Apr. 15th, 2014

vicarz: (One eye'd cat)
It’s sad how insane I am. I realized a girl I don’t know well unfriended me on facebook, she’s hot to me, and somehow this hurts my feelings. I have a gf and shit, but somehow that perceived slight really bugs me; has for 2 days. I’m also on the man-rag like you wouldn’t believe - even after I hit the gym and got re-endorphined.

I realize that my fierce independence, strongly worded opinions to include recurring hyperbole and fake-trolling discrimination, plus frequent references to all things sex, is not for everyone. I throw people out at the drop of a hat, but am hurt when dropped. See the relation there? Freedom of speech is not freedom from consequences much?
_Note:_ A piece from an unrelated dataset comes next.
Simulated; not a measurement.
{"formula": "Ba3SrNb2O9", "space_group": "P6_3/m", "property": "dielectric response", "method": {"name": "r²SCAN perturbation theory, at 0 K", "program": "dft", "known_error": "In our tests against measurements, in r²SCAN, electronic permittivities under 5, in transition metals' compounds, were typically 10% off (4 crystals), and static ones under 20 were 4% off (85, mostly measured at room temperature)."}, "notes": ["The indices and the reflectance, at normal incidence, hold well below the gap and above the vibrations, and the polarisability is by Clausius and Mossotti's relation. A single permittivity is a mean over directions, and the single index and the reflectance follow from the mean electronic permittivity. The principal indices are listed lowest first, and the birefringence is their spread.", "Tensors have x along a and y in the plane of a and b, and a Born tensor is that of the atom at its site's listed position, with a row for each direction of the field. An element's sites are numbered in the structure's order.", "The listed frequencies are harmonic, at Γ and transverse, with each degenerate set given once. Stability away from Γ wasn't calculated.", "The remaining notes are on the crystal's structure and ground state.", "In a wide-gap oxide of Ti, V, Nb, Ta, Mo or W, the gap in r²SCAN is typically 0 to 15% below the measured edge of absorption, by our tests."], "structure": {"cell": {"a": 6.077, "c": 15.499}, "sites": [["Ba", "2a", 0, 0, 0.25], ["Ba", "4f", "1/3", "2/3", 0.122], ["Sr", "2b", 0, 0, 0], ["Nb", "4f", "1/3", "2/3", 0.654], ["O", "6h", 0.4754, 0.0425, 0.25], ["O", "12i", 0.1156, 0.354, 0.5993]], "relaxed_in": "r²SCAN", "starting_structure": "a measured one from the Crystallography Open Database"}, "values": {"static_permittivity": 19.7, "electronic_permittivity": 3.83, "ionic_permittivity": 15.8, "refractive_index": 1.96, "principal_refractive_indices": [1.894, 1.988, 1.988], "birefringence": 0.094, "reflectance_below_the_gap": 0.105, "electronic_polarisability_Å3_per_formula_unit": 28.7, "static_permittivity_tensor": [[21.0, 0, 0], [0, 21.0, 0], [0, 0, 16.9]], "electronic_permittivity_tensor": [[3.95, 0, 0], [0, 3.95, 0], [0, 0, 3.59]], "born_charges_e": [{"site": "Ba1", "mean": 2.63, "tensor": [[3.05, 0, 0], [0, 3.05, 0], [0, 0, 1.8]]}, {"site": "Ba2", "mean": 2.77, "tensor": [[3.03, -0.12, 0], [0.12, 3.03, 0], [0, 0, 2.26]]}, {"site": "Sr", "mean": 3.1, "tensor": [[2.84, 0.2, 0], [-0.2, 2.84, 0], [0, 0, 3.61]]}, {"site": "Nb", "mean": 5.07, "tensor": [[5.24, 0.09, 0], [-0.09, 5.24, 0], [0, 0, 4.72]]}, {"site": "O1", "mean": -2.42, "tensor": [[-1.76, -0.27, 0], [-0.26, -3.06, 0], [0, 0, -2.43]]}, {"site": "O2", "mean": -2.36, "tensor": [[-1.8, -0.44, -0.15], [-0.41, -3.27, -0.93], [-0.14, -1.06, -2.01]]}], "infrared_active_frequencies_cm-1": [67, 86, 98, 123, 147, 176, 182, 226, 298, 300, 333, 421, 495, 640, 751], "permittivity_that_each_adds": [1.92, 0.53, 1.97, 5.02, 0.05, 0.63, 2.24, 0.07, 0.14, 0.81, 1.13, 0.04, 0.42, 0.82, 0.07], "other_optical_frequencies_cm-1": [37, 41, 45, 47, 85, 87, 96, 99, 108, 117, 118, 127, 133, 150, 163, 172, 173, 177, 203, 219, 249, 252, 270, 288, 292, 303, 308, 336, 348, 370, 372, 422, 432, 432, 523, 524, 592, 637, 642, 645, 794, 799, 807], "highest_polar_longitudinal_frequency_cm-1": 786}, "ground_state": {"method": "r²SCAN", "program": "dft", "energy_above_hull_meV_per_atom": 0, "magnetic_order": "none"}, "notes_on_the_results": {"notes": ["Of the 15.8 that the ions add to the mean permittivity, 5.02 comes from the vibration at 123 cm⁻¹ (kinetic energy 47% O and 45% Ba), 2.24 from that at 182 cm⁻¹ (54% O and 34% Sr) and 1.97 from that at 98 cm⁻¹ (81% Ba). The lowest vibration that adds 0.1 or more is at 67 cm⁻¹ (68% Ba, 15% Nb and 12% O), and adds 1.92. The polar vibrations' mean frequency, weighted by what each adds and taken over inverse squares, is 117 cm⁻¹.", "The lowest optical vibration's kinetic energy is 57% O, 30% Ba and 13% Nb, and the highest one's 95% O.", "The structure's symmetry forbids piezoelectricity."]}, "run_times": {"this_property": ["r²SCAN DFPT Γ-point phonons, permittivity and Born charges with their ground state (30 atoms, 32 k-points, further k-points of its own for the field's response): 2.0 min on 16 vCPUs (Intel Xeon)."]}}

Facebook or livejournal - one concept that is crucial is if you are engaged with most any activity you will be more followed in what you say in the electrovoid. Also, not having disagreements or strongly held opinions will not win you friends, but you won’t churn them much either. And sleeping with someone is most likely follow status for life if you part on good terms. Hence my 300 friends...KIDDING

If I engage in activity I’ll have a stronger online presence, but I won’t because my life would be real instead of a theory from my home’s desk. Similarly none of the hot girls jogging outside in sports bras care (or appreciate, or know) that I’ve rated them from my window view.

Fucking stupid yet still these patterns persist - in passive voice to remove myself as the actor who makes those choices repeatedly. Perhaps my writing would be relevant if I wasn’t just spouting my observations but doing things.